PS: I thought this article (see below) spoke to why we as Christians are sometimes given the cold shoulder by unbelievers, because we should be willing and able to share our faith (the verb) with those who question and query our Faith (the noun). Anybody?
Seven Common Comments Non-Christians Make About Christians
By Thom S. Rainer, Christian Post contributor
September 15, 2012|4:35 pm
One of my greatest joys in research is talking to and listening to those who clearly identify themselves as non-Christians. Don’t get me wrong. I’m not celebrating their absence of faith in Christ. My joy comes from listening to those who don’t believe as I do, so that I might be better equipped to witness to them.
Over the past several years, my research teams and I have interviewed thousands of unchurched non-Christians. Among the more interesting insights I gleaned were those where the interviewees shared with me their perspectives of Christians.
In this article, I group the seven most common types of comments in order of frequency. I then follow that representative statement with a direct quote from a non-Christian. Read these comments and see if you learn some of the lessons I learned.
- Christians are against more things than they are for. “It just seems to me that Christians are mad at the world and mad at each other. They are so negative that they seem unhappy. I have no desire to be like them and stay upset all the time.”
- I would like to develop a friendship with a Christian. “I’m really interested in what they believe and how they carry out their beliefs. I wish I could find a Christian that would be willing to spend some time with me.”
- I would like to learn about the Bible from a Christian. “The Bible really fascinates me, but I don’t want to go to a stuffy and legalistic church to learn about it. I would be nice if a Christian invited me to study the Bible in his home or at a place like Starbucks.”

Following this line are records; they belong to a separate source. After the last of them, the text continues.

Calculated properties

C15 LaRu2 in Fd-3m | vdW-DF3-opt2 | ΔH_f: -0.1 eV per atom
alpha-FeP₄ | OFR2 | ΔH_f: -0.4 eV per atom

{"compound": "thermal ALD of Ru on Ru(0001) from Ru(acac)3, then B2H6", "system": "doses: 10 Pa for 2 s then 100 Pa for 10 s, with 5 s purges, acac: acetylacetonate", "method": "a mean-field microkinetic model on rev-vdW-DF2 (worse than guessing on published processes)", "remark": "this model missed its lab check; the model has no sink for the precursor's carbon, so any that stays limits growth; no growth of Ru, with solid B favoured; that may be false, as this functional puts deposition too far uphill", "net Ru growth per cycle (200 °C) [atoms/nm²]": 0.00, "net Ru growth per cycle (300 °C) [atoms/nm²]": 0.00, "net Ru growth per cycle (400 °C) [atoms/nm²]": 0.00}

Calculations on HfGe2Si3N8 (C2) (-3% (001) biaxial strain) with r2SCAN yield a calculated band gap of 2.22 eV.
With PBEsol, we obtain for NbAs (I41md) (+2.4% (001) biaxial strain) a calculated band gap of 0.00 eV. Experimentally, unstrained NbAs (I41md) has a band gap of 0 eV (metallic, no gap).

- I don’t see much difference in the way Christians live compared to others. “I really can’t tell what a Christian believes because he doesn’t seem much different than other people I know. The only exception would be Mormons. They really seem to take their beliefs seriously.”
- I wish I could learn to be a better husband, wife, dad, mom, etc., from a Christian. “My wife is threatening to divorce me, and I think she means it this time. My neighbor is a Christian, and he seems to have it together. I am swallowing my pride and asking him to help me.”
- Some Christians try to act like they have no problems. “Harriett works in my department. She is one of those Christians who seem to have a mask on. I would respect her more if she didn’t put on such an act. I know better.”
- I wish a Christian would take me to his or her church. “I really would like to visit a church, but I’m not particularly comfortable going by myself. What is weird is that I am 32-years old, and I’ve never had a Christian invite me to church in my entire life.”
Do you see the pattern? Non-Christians want to interact with Christians. They want to see Christians’ actions match their beliefs. They want Christians to be real.
In one study we conducted, we found that only five percent of non-Christians are antagonistic toward Christians. It’s time to stop believing the lies we have been told. Jesus said it clearly: “The harvest is abundant, but the workers are few. Therefore, pray to the Lord of the harvest to send out workers into His harvest” (Luke10:2, HCSB).
Satan is the author of excuses. There is no reason to wait to reach those who don’t know Jesus Christ. We must go now. The harvest is waiting. And the Lord of the harvest has prepared the way.